Tuesday, November 16, 2010

Case Study for Counseling

A woman comes to you for counseling. She has recently had a "vision" that God is calling her to leave her husband and children and go be a missionary to orphans in Africa. No one in her life has confirmed this vision as being from the Lord as she has other obligations to meet at home. She has no money, no leading from her husband, or her church. She is insistant upon the vision and keeps quoting Proverbs
3:5-6 as a "proof text" to go to Africa and leave her husband and children behind. What would you say to her in relation to Proverbs 3:5-6?

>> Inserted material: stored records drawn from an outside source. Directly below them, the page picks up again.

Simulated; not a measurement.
{"formula": "Sr2AgSbO6", "space_group": "P2_1/c", "property": "orbital make-up of the electronic states", "method": {"name": "r²SCAN, with Löwdin's projections of the states", "program": "our DFT code", "known_error": "In our tests on 61 crystals, our DFT code and VASP agreed within 0.05 eV on a centre and 1 point on a share nine times in ten, but another choice of orbitals often changes a share by 10 to 60% of itself, and typically moves a centre by 0.1 eV, or by 0.3 for an early metal's d and 0.7 for a metal's p."}, "notes": ["Our DFT code projects the states on free atoms' orbitals, made orthogonal by Löwdin's method, and our own script averages over energy, so counts and shares are approximate.", "A shell's centre is the mean energy of the middle 80% of its filled states, over all its element's atoms, and its marks are the means around their 10% and 90% points. Its count includes its share of the bonds, so a formally empty shell has one too.", "What a shell has below the lowest energy that is counted, as in the 2s bands of N, O and F, is left out, so its count can be short.", "Energies are from the valence-band top, and states are counted down to −12 eV, or −17 for Sb 5s. A shell may have gaps between its marks, so its centre is a mean and needn't be a level. Weight in a distant band can pull a mark far out, and the centre too.", "The shares of the highest filled and the lowest empty state are means over any states that are degenerate with them. Those within 0.3 eV can differ, since a flatter band nearby can outweigh that state.", "The rest of the states lies in shells that aren't named, such as most elements' outer s, or in no orbital, as between the atoms. Most metals' empty p shells aren't projected on, so their neighbours' counts and shares take in part of that weight.", "The empty d shell of Sr is projected on for the shares, and not for the counts.", "The d shell of Sr is wide enough to take in part of the neighbours' states, so its weight in the filled states can be too high.", "These states are calculated without spin–orbit coupling, which would split Sb 5p.", "The remaining notes are on the crystal's structure and ground state.", "In our tests on oxides and fluorides of Cu or Ag that is beyond divalent, the gap in r²SCAN was typically 45 to 65% narrower than HSE06's, which may itself be too wide."], "values": {"filled_shells": {"Ag 4d": {"electrons_per_atom": 9.1, "centre_eV": -3.96, "lower_mark_eV": -5.6, "upper_mark_eV": -1.3}, "Sb 5s": {"electrons_per_atom": 0.7, "centre_eV": -7.52, "lower_mark_eV": -9.1, "upper_mark_eV": -4.5}, "Sb 5p": {"electrons_per_atom": 1.0, "centre_eV": -4.06, "lower_mark_eV": -6.0, "upper_mark_eV": -2.0}, "O 2p": {"electrons_per_atom": 5.1, "centre_eV": -1.83, "lower_mark_eV": -5.1, "upper_mark_eV": -0.4}}, "shares_within_0.3_eV_of_the_valence_band_top_percent": {"O 2p": 91, "Ag 4d": 5, "Sr 4d": 2, "the rest": 2}, "shares_within_0.3_eV_of_the_conduction_band_bottom_percent": {"O 2p": 59, "Ag 4d": 31, "Sr 4d": 1, "Sb 5p": 1, "Sb 5s": 1, "the rest": 7}, "shares_of_the_highest_filled_state_percent": {"O 2p": 97, "Ag 4d": 1, "Sr 4d": 1, "the rest": 1}, "shares_of_the_lowest_empty_state_percent": {"O 2p": 56, "Ag 4d": 33, "Sb 5p": 3, "Sr 4d": 2, "the rest": 7}}, "structure": {"cell": {"a": 5.26, "b": 5.475, "c": 10.874, "beta": 115.37}, "sites": [["Ag", "2a", 0, 0, 0], ["Sr", "4e", 0.2836, 0.0154, 0.7586], ["Sb", "2d", 0.5, 0, 0.5], ["O", "4e", 0.2238, 0.0053, 0.3114], ["O", "4e", 0.2971, 0.7414, 0.0672], ["O", "4e", 0.3227, 0.2351, 0.067]], "relaxed_in": "r²SCAN", "starting_structure": "a calculated one from the Alexandria database"}, "ground_state": {"method": "r²SCAN", "program": "our DFT code", "energy_above_hull_meV_per_atom": 46, "magnetic_order": "none"}, "run_times": {"this_property": ["Our DFT code, r²SCAN single point with density of states, 2 runs (20 atoms, 75 k-points, 660-point k-mesh for the density of states): 39 to 44 s each on 16 vCPUs (AMD EPYC).", "Of these, the runs added for the analysis of the shells (methods run: r²SCAN) used 10 vCPU-minutes.", "Of these, the runs added for the analysis of the band edges (methods run: r²SCAN) used 12 vCPU-minutes.", "A calculation may also rest on runs that weren't added for it."]}}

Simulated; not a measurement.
{"formula": "Pu2ICl3", "space_group": "C2/m", "property": "electric field gradients and quadrupole couplings", "method": {"name": "r²SCAN+U (U = 1 eV on Pu)", "program": "dft", "known_error": "In our tests on 74 crystals, none a known magnet or with a U, 83 quadrupole couplings lay typically 10% from the measured ones, but small ones can be far off, and in four salts with nearly degenerate d orbitals Fe's Mössbauer splittings were mostly 1.6 to 3 times too large."}, "notes": ["The gradients are for atoms at rest. Vzz is the tensor's principal value of largest size. A coupling is the size of eQVzz/h, for the isotope's tabulated quadrupole moment Q (Stone, IAEA, INDC(NDS)-0833, 2021). A site's number counts its element's sites in the structure's order.", "Spin–orbit coupling is left out, which can move the gradients at and beside Pu and I. In our tests it moved some heavy elements' by next to nothing, and Bi's in Bi₂Se₃ by over half.", "The gradients are those of the magnetic state, whose order, uneven filling of the orbitals or slight distortion can give a site a gradient or an asymmetry that the structure's symmetry forbids. Where it makes a site's atoms differ, the largest is given. An NQR line leaves out the hyperfine field of that order, which would split it.", "The remaining notes are on the crystal's structure and ground state.", "In our tests, r²SCAN+U put plutonium's dihalides, Pu₂Cl₅ and Pu₂Br₅ 40 to 110 meV per atom below mixtures of the metal and the trihalide. That is doubtful, since a study of the phase diagram of Pu and PuCl₃ found no lower chloride (Los Alamos report LADC-5728).", "The ground state's two gaps alone don't show whether spin–orbit coupling has inverted the bands.", "With spin–orbit coupling a gap in r²SCAN+U is usually too narrow, unless the bands are inverted, so it needn't be nearer the real one than the gap without.", "r²SCAN+U can choose the wrong magnetic order, or give one to a crystal that really has none."], "caution": "Some of these results are doubtful; see the notes after them.", "values": {"sites": {"Pu1": {"Vzz_1e21_V_per_m2": null}, "Pu2": {"Vzz_1e21_V_per_m2": null}, "I": {"Vzz_1e21_V_per_m2": 7.35, "asymmetry": 0.09, "isotope": "127I", "quadrupole_coupling_size_MHz": 122, "highest_NQR_line_MHz": 36.6}, "Cl1": {"Vzz_1e21_V_per_m2": -1.46, "asymmetry": 0.33, "Vzz_axis": "at 62° to its shortest bond (to Pu)", "isotope": "35Cl", "quadrupole_coupling_size_MHz": 2.89, "highest_NQR_line_MHz": 1.47}, "Cl2": {"Vzz_1e21_V_per_m2": -2.53, "asymmetry": 0.27, "Vzz_axis": "at 60° to its shortest bond (to Pu)", "isotope": "35Cl", "quadrupole_coupling_size_MHz": 5.0, "highest_NQR_line_MHz": 2.53}, "Cl3": {"Vzz_1e21_V_per_m2": -2.32, "asymmetry": 0.2, "Vzz_axis": "at 54° to its shortest bond (to Pu)", "isotope": "35Cl", "quadrupole_coupling_size_MHz": 4.58, "highest_NQR_line_MHz": 2.31}}}, "structure": {"cell": {"a": 18.074, "b": 4.476, "c": 14.282, "beta": 126.11}, "sites": [["Pu", "4i", 0.1227, 0, 0.4417], ["Pu", "4i", 0.363, 0, 0.1431], ["I", "4i", 0.1025, 0, 0.6697], ["Cl", "4i", 0.1652, 0, 0.0005], ["Cl", "4i", 0.2681, 0, 0.4133], ["Cl", "4i", 0.4432, 0, 0.7219]], "relaxed_in": "r²SCAN+U (U = 1 eV on Pu)", "starting_structure": "a calculated one from the Alexandria database"}, "ground_state": {"method": "r²SCAN+U", "program": "dft", "energy_above_hull_meV_per_atom": 32, "magnetic_order": "ferromagnetic"}, "notes_on_the_results": {"notes": ["In 10²¹ V/m², Vzz comes out as +7.81 (asymmetry 0.51) at Pu1 and +14.4 (asymmetry 0.38) at Pu2. That isn't given as a value, since the f shell may be partly filled, and this calculation can't be relied on for which of its orbitals are filled.", "By Löwdin's projections, Cl1's p orbital along the axis of Vzz holds 1.82 electrons, and the two across it 1.78 each on average; Cl2's p orbital along the axis of Vzz holds 1.83 electrons, and the two across it 1.78 each on average; Cl3's p orbital along the axis of Vzz holds 1.83 electrons, and the two across it 1.78 each on average. These counts move charge from anions to cations, so they compare only between sites with like neighbours, and to about 0.03 electron. In our tests an imbalance of under 0.2 electron followed the gradient poorly.", "The remaining notes are on the crystal's structure and ground state.", "The lowest calculated mixture of competing phases rests on the fitted energy of Pu, with which that metal's compounds can be off by 1 eV for each of its atoms. Alloys and other metal-rich compounds of Pu are left out in r²SCAN+U, and one of them might lower the mixture.", "The ground state's moments on plutonium are the spins alone, without the orbital moments that spin–orbit coupling brings. The real moments on plutonium, and their order, may be quite different, or they may vanish.", "The electrons with a U may settle in several states, and this is the lowest that a search found in this cell."]}, "run_times": {"this_property": ["r²SCAN+U single point with electric field gradients (12 atoms, 80 k-points, spin-polarised): 50 s on 16 vCPUs (AMD EPYC).", "r²SCAN+U single point (12 atoms, 80 k-points, spin-polarised): 80 s on 16 vCPUs (Intel Xeon).", "Together these used 35 vCPU-minutes."]}}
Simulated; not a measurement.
{"formula": "Cd2Ge2As3P", "space_group": "C2", "property": "point defect", "of": {"defect": "Nd on Cd's site"}, "method": {"name": "HSE06 supercell at one k-point, with the atoms held where r²SCAN+rVV10 left them after a search in PBEsol, and corrected for its size, with the 4f electrons of Nd held in the core, as many as Nd³⁺ has", "program": "VASP 6.6.1, with our DFT code for the band gap and the permittivities, and pydefect 0.10.1 for the correction", "known_error": "This sort of defect wasn't checked systematically, but donors' levels deeper than 0.1 eV were 0.3 eV from measured ones on average, and anion vacancies' 0.5 eV; any level at which the 4f shell of Nd gains or loses an electron is missing, and so is any charge that needs one."}, "notes": ["Only the nearest neighbours are listed, so longer bonds may be left out.", "A shallow level's depth isn't the hybrid's own, since the model takes its mass and permittivity from the study in r²SCAN."], "caution": "Some of these results are doubtful; see the notes after them.", "values": {"host_band_gap_eV": 0.82, "stable_charges": [1, 0], "transition_levels": [{"charges": "+1/0", "above_valence_band_eV": 0.82, "below_conduction_band_eV": 0.0, "kind": "shallow donor"}]}, "structure": {"cell": {"a": 12.538, "b": 5.921, "c": 5.879, "beta": 117.47}, "sites": [["Cd", "4c", 0.1205, 0, 0.8608], ["Ge", "4c", 0.1236, 0.5125, 0.3781], ["As", "2a", 0, 0.2878, 0], ["As", "4c", 0.2505, 0.2608, 0.7244], ["P", "2b", 0, 0.7225, 0.5]], "relaxed_in": "r²SCAN+rVV10", "starting_structure": "a calculated one from the Open Quantum Materials Database"}, "ground_state": {"method": "r²SCAN+rVV10", "program": "our DFT code", "energy_above_hull_meV_per_atom": 2, "magnetic_order": "none"}, "notes_on_the_results": {"notes": ["Charges from +1 to −3 were calculated, in a supercell of 48 atoms whose images lie 10.9 Å apart. There, at one mean-value k-point, away from Γ, VASP relaxed 19 defect structures with PBEsol, and then, with r²SCAN+rVV10, the best at each charge that the defect held. A relaxation stops, often at its first step in the second functional, once it is predicted to gain under 4 meV more in the first or 8 meV in the second, and that gain is counted. One that runs out of steps may have up to 50 meV left. The size correction (after Kumagai and Oba) uses a static permittivity of 13.7 to 14.2 by axis, from our DFT code's perturbation theory with r²SCAN. That functional gives this crystal a direct gap of only 0.45 eV, so the permittivity is a rough one, from a coarse k-mesh that avoids the points of high symmetry.", "VASP then ran HSE06 on three of the defect's structures and on the perfect cell, with the atoms held. Those are the states that were stable in r²SCAN or might become so, and the hybrid hasn't tested any other charge. The valence-band top is the perfect cell's highest level, moved by r²SCAN's step from its k-point to the true top, and the gap of 0.8 eV is HSE06's by our DFT code.", "As the Fermi level rises through the gap, the defect's charge goes from +1 to 0. (+1/0) is shallow: no deeper state of its electron was found, and a hydrogen-like model with a calculated band mass of 0.07 free-electron masses binds it by under 0.01 eV. No negative state was found to be stable in the gap (though the crossing (+1/−1) lies only 0.32 eV inside the conduction band).", "Counting from the valence-band top, the study from r²SCAN+rVV10's energies, in the same gap, has (+1/0) shallow, under 0.01 eV from the conduction-band bottom by a hydrogen-like model.", "At a charge of +1, it has 1 P at 2.72 Å and 3 As at 2.84 to 3.05 Å, where Cd had 1 P at 2.55 Å and 3 As at 2.63 Å, and lies 0.8 Å off the site.", "At a charge of −3 at least one starting structure didn't settle, or rearranged the whole cell, and is left out. The 4f electrons of Nd are held in the core, so any band edge, level or trapping that they would bring is left out.", "The remaining notes are on the crystal's structure and ground state.", "In r²SCAN+rVV10, a gap as narrow as this crystal's is often half the real one, or less."]}, "run_times": {"this_property": ["Our DFT code, r²SCAN single point, 2 runs (8 atoms): 12 s (48 k-points) and 16 s (200 k-points) on 4 vCPUs (Intel Xeon 6975P-C).", "Our DFT code, r²SCAN single point with band energies, 3 runs (8 atoms): from 11 s (135 k-points, bands at 5 k-points) to 31 s (135 k-points, bands at 172 k-points) on 4 vCPUs, summing to 60 s.", "Our DFT code, HSE06 single point with band energies (8 atoms, 75 k-points, bands at 2 k-points): 69 s on 16 vCPUs (AMD EPYC).", "Our DFT code, r²SCAN DFPT permittivity and Born charges with their ground state (8 atoms, 50 k-points): 1.9 min on 16 vCPUs (AMD EPYC).", "Our DFT code, r²SCAN DFPT Γ-point phonons with their ground state (8 atoms, 50 k-points): 13 min on 16 vCPUs (AMD EPYC).", "pydefect, finite-size charge corrections, 22 runs: 2 to 3 s each on 4 vCPUs, summing to 45 s.", "Its runs, timed or not, include those on the perfect crystal, and the semilocal search for the defect's structures."]}}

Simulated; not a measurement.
{"formula": "HfGeTe", "space_group": "P4/nmm", "property": "phonon-limited electrical resistivity", "method": {"name": "Harmonic phonons and their coupling to the electrons by linear response in r²SCAN, without spin–orbit coupling, and then the Boltzmann equation, whose result our own script scales to the converged plasma energy", "program": "dft", "known_error": "In our tests it gave 0.35 to 1.6 times the measured resistivities of 37 compounds, and typically 0.85 times."}, "notes": ["The mesh of phonons stands for a supercell 11 Å wide. The electrons' smearing of 0.4 eV, with which the phonons were calculated, can hide a weak charge-density wave. For the sums over the Fermi surface, the phonons and their coupling were interpolated onto a much denser mesh.", "The resistivity that is given without an axis is the inverse of the conductivity's mean over directions, the mean free path is a mean too, and the plasma energy a root mean square.", "In our tests on 20 superconductors, λ in r²SCAN was typically 1.5 times the value inferred from experiment."], "caution": "Some of these results are doubtful; see the notes after them.", "structure": {"origin_choice": 2, "cell": {"a": 3.731, "c": 10.238}, "sites": [["Hf", "2c", 0.25, 0.25, 0.2075], ["Ge", "2a", 0.75, 0.25, 0], ["Te", "2c", 0.25, 0.25, 0.6617]], "relaxed_in": "r²SCAN", "starting_structure": "a measured one from the Crystallography Open Database"}, "values": {"resistivity_300K_microohm_cm": 16, "resistivity_by_axis_300K_microohm_cm": {"a": 11, "c": 190}, "resistivity_rise_300K_percent_per_K": 0.37, "resistivity_77K_microohm_cm": 2.4, "resistivity_of_8nm_wire_along_best_of_three_axes_300K_microohm_cm": 34, "current_weighted_mean_free_path_300K_nm": 18, "drude_lifetime_300K_fs": 22, "electronic_thermal_conductivity_by_wiedemann_franz_300K_W_per_m_K": 45, "plasma_energy_eV": 3.7, "plasma_energy_by_axis_eV": {"a": 4.4, "c": 1.0}, "root_mean_square_fermi_speed_1e6_m_per_s": 0.79, "states_of_both_spins_at_fermi_level_per_eV_per_atom": 0.2, "electron_phonon_coupling_lambda": 0.18, "transport_electron_phonon_coupling": 0.2, "phonon_energy_below_which_half_of_the_transport_coupling_lies_meV": 19, "phonon_energy_below_which_half_of_the_resistivity_at_77K_lies_meV": 16}, "ground_state": {"method": "r²SCAN", "program": "dft", "energy_above_hull_meV_per_atom": 0, "magnetic_order": "none"}, "notes_on_the_results": {"notes": ["In μΩ cm, the resistivity is 1207 times the transport coupling, λ_tr, over the square of the plasma energy in eV, times 0.95 for how fully 300 K excites the phonons, and times 0.96 for the rest: the current favours the states that scatter least, and the bands change within kT of the Fermi level. The rise with temperature and the value at 77 K are by Ziman's formula, which at 77 K lay 10 to 80% above the full Boltzmann equation in our tests.", "The wire is a square one along a, the best of three directions at right angles, whose walls scatter every electron diffusely. Wires in other directions may differ: in our two tests on cubic metals, they gave up to 7% more in NiAl, and about twice as much in ReO₃.", "The mean free path isn't scaled to the converged plasma energy, and its convergence with the mesh for the Fermi surface wasn't checked. With an eighth of the points on the mesh for the Fermi surface, the resistivity comes out 2% lower, and changes by up to 3% along single directions, and the wire's differs by 1%. The full mesh's density of states is within 3% of the converged one. The phonons' own mesh wasn't refined. At q = (0.5, 0, 0), q = (0.5, 0, 0.5), q = (0.5, 0.5, 0) and q = (0.5, 0.5, 0.5) in the reciprocal axes of the cell that is given, where a distortion would double the primitive cell, the phonons are merely interpolated, so an instability there could be missed.", "The remaining notes are on the crystal's structure and ground state.", "The crystal's relaxation moved far from the starting structure.", "Its volume ends 12% larger and its cell's c ends 20% longer than in the measured structure from which it began, which is beyond the usual error."]}, "run_times": {"this_property": ["r²SCAN single point (6 atoms, 72 k-points): 7 s on 4 vCPUs (Intel Xeon).", "r²SCAN relaxation (6 atoms, 256 k-points, 5 steps): 21 s on 4 vCPUs (Intel Xeon).", "r²SCAN relaxation (6 atoms, 588 k-points, 6 steps): 7 s on 16 vCPUs (AMD EPYC).", "r²SCAN DFPT electron–phonon coupling with its ground state, Boltzmann resistivity and Eliashberg equations (6 atoms, 486 k-points, 18-point q-mesh, 9,216-point fine k- and q-mesh): 15 min on 60 vCPUs (Intel Xeon).", "Together these used 15 vCPU-hours."]}}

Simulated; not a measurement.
{"formula": "Mn3O4", "space_group": "I4_1/amd", "property": "the electronic and static permittivities, Born charges and optical vibrations at Γ", "method": {"name": "the dielectric response, starting from the crystal as relaxed in PBE+U (U = 3.9 eV on Mn)", "program": "our DFT code", "run_in": "PBE+U", "as_run": ["Our DFT code calculated the response to a field and the vibrations at Γ by perturbation theory in PBE+U, for the relaxed crystal, in its magnetic order and averaged over that order's domains."], "by_quantity": ["birefringence: PBE+U, of the electrons alone, at long wavelengths; in size", "refractive index: PBE+U, of the electrons alone, at long wavelengths"], "in_general": "Perturbation theory gives the electronic permittivity and, except in most magnets, the Born charges. Where it can't take the ground state's functional, another stands in. Harmonic vibrations give the ions' part. Against measurements, r²SCAN's electronic permittivity was typically 5% off (HSE06's 2%), at worst 31% high or 66% low, and the top frequency 3%. Across 120 crystals, r²SCAN's static permittivity was typically 4% off below 20, and 21% above. Our DFT code gives the electrons' response and force constants. A repeat uses VASP. Our own scripts take slopes where runs give only forces or Berry phases, impose symmetry and sum rules, find the modes, and apply Gonze and Lee's formulas.", "caveats": ["In our tests r²SCAN's ε∞ was 7% above measurement in GaAs, but 29% in Cu₂O, whose band edge has d states."]}, "notes": ["Our DFT code calculated the response to a field and the vibrations at Γ by perturbation theory in PBE+U, for the relaxed crystal, in its magnetic order and averaged over that order's domains."], "caution": "Some of these results are doubtful; see the notes after them.", "values": {"electronic_permittivity": 5.55, "static_permittivity": 11.9, "refractive_index": 2.357, "birefringence": 0.346, "lowest_optical_vibration_at_Γ_in_cm⁻¹": 120, "highest_vibration_at_Γ_without_the_longitudinal_shift_in_cm⁻¹": 608, "highest_vibration_at_Γ_with_the_longitudinal_shift_in_cm⁻¹": 653}, "structure": {"origin_choice": 2, "cell": {"a": 5.85, "c": 9.697}, "sites": [["Mn", "4a", 0, 0.75, 0.125], ["Mn", "8d", 0, 0, 0.5], ["O", "16h", 0, 0.0282, 0.2576]], "relaxed_in": "PBE+U (U = 3.9 eV on Mn)", "starting_structure": "a measured one from the Crystallography Open Database"}, "notes_on_the_results": {"notes": ["Electronic permittivity ε∞, with the ions held: 6.08 in the plane of a and b and 4.50 along c, with a mean of 5.55. Well below the gap and above the vibrations, the mean gives a refractive index of 2.357, and the birefringence is 0.346, with the lower index for a field along c. In PBE+U, whose gaps are usually too narrow, the least direct gap is only 1.41 eV, so the index and the figures that follow from it may be too large. In our tests r²SCAN's ε∞ was 7% above measurement in GaAs, but 29% in Cu₂O, whose band edge has d states.", "Born charges in e, as means over directions: Mn1 +2.37, Mn2 +2.88 (principal values +1.90, +2.18 and +4.55), O −2.03 (principal values −2.48, −2.02 and −1.59).", "Static permittivity, with the ions free and the cell held: 11.8 in the plane of a and b and 12.2 along c, with a mean of 11.9. Of the 6.39 that the ions add to the mean, 2.25 comes from the vibration at 468 cm⁻¹ (kinetic energy 67% O and 33% Mn), 2.15 from that at 268 cm⁻¹ (71% O and 29% Mn) and 0.60 from that at 223 cm⁻¹ (50% O and 50% Mn). The lowest vibration that adds 0.1 or more is at 120 cm⁻¹ (81% Mn and 19% O), and adds 0.11. The polar vibrations' mean frequency, weighted by what each adds and taken over inverse squares, is 284 cm⁻¹.", "Optical vibrations at Γ, without the longitudinal shift, run from 120 to 608 cm⁻¹, and number 39. The lowest one's kinetic energy is 81% Mn and 19% O, and the highest one's 100% O. With the field that a long polar wave brings, the highest frequency in any direction is 653 cm⁻¹, and that vibration's kinetic energy is 70% O and 30% Mn."], "on_the_method": {"caveats": ["In PBE+U, whose gaps are usually too narrow, the least direct gap is only 1.41 eV, so the index and the figures that follow from it may be too large."]}}, "run_times": {"this_calculation": ["Our DFT code, PBE+U DFPT Γ-point phonons, permittivity and Born charges with their ground state (14 atoms, 128 k-points, 128-point k-mesh for the field's response in a reduced basis, spin-polarised): 15 min on 16 vCPUs (AMD EPYC)."]}}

A Contextual Analysis of Proverbs 3:5–6
Proverbs 3:5–6 is situated in the context of a father teaching his son important truths about life; in no manner does this reality exclude its importance for us today. At the same time, we must keep in mind the imperative implications of historical context and the necessity to keep the original audience in mind when approaching the text.
The case study involves a married woman who is convinced that God has called her to leave her family and go into foreign missions. This certainty is based on an existential and subjective reality which she claims came in the form of a “vision” she has had which she thinks is “from the Lord.” No doubt she is confused, and there are numerous issues which would need to be discussed if she were seeking counsel (issues pertaining to theology, authority, biblical womanhood, and the like). The issue at hand is one of a contextual nature. She has, in the face of extremely obvious barriers, continued to insist that this vision is from God. Her only reliance is upon the given text. How might proper counsel be given in order to assist this sister in her wayfaring struggle to leave for the glory of God?
To begin with, it is absolutely crucial that the whole context is read with her. She is using a common evangelical hermeneutical fallacy known as “proof texting” to base her assurance upon. It is obvious, to begin with, as all twelve verses are read, that there is a series of six biblical “equations” that should be taken together. Her text falls as the third in this group. It is exactly in the middle. It is obvious from a cursory examination of these six “equations” that together they form a contextual meaning. When one focuses only on one of these “equations” they are still true, and they are still valid for the believer, but not in the way the woman seeks to apply this text in this specific case in point.
Secondly, there are numerous questions that can be posed which give rise to problems for her to answer with valid warrants for her interpretation. For instance, when the text says, “Trust in the Lord with all your heart,” does it mean that we are to trust God in a blind faith? Are we to base our conclusions on ‘visions’ that are subjective? Again, another question which ought to be answered is provoked when the text says, “Lean not on your own understanding.” The question is, “When God gives a revelation, shouldn’t we rely on God’s interpretation? Where do we find God’s revealed will? In visions? Certainly not.
Going to another point to help this sister, we need to discuss the further context of the entire book of Proverbs to show her that God would not will for her to break her marriage covenant and leave her children. For God does not and indeed he cannot contradict himself. It must be insisted upon that God would not reveal something to her in a dream that would contradict his word. Notice that at the end of the book of Proverbs is a chapter which is almost entirely devoted to the wife of noble character. This wife brings her husband “good and not harm all the days of his life,” (v. 12) the modifier all shows us that God does not intend for a wife to leave her husband. This noble wife rises while it is still dark and provides food for her family (v. 15). She watches over the affairs of her household (v. 27). Her children rise and call her blessed, her husband also and he praises her (v.28). Can any of these be true if she fulfills her supposed vision from the Lord? The answer is an unequivocal no.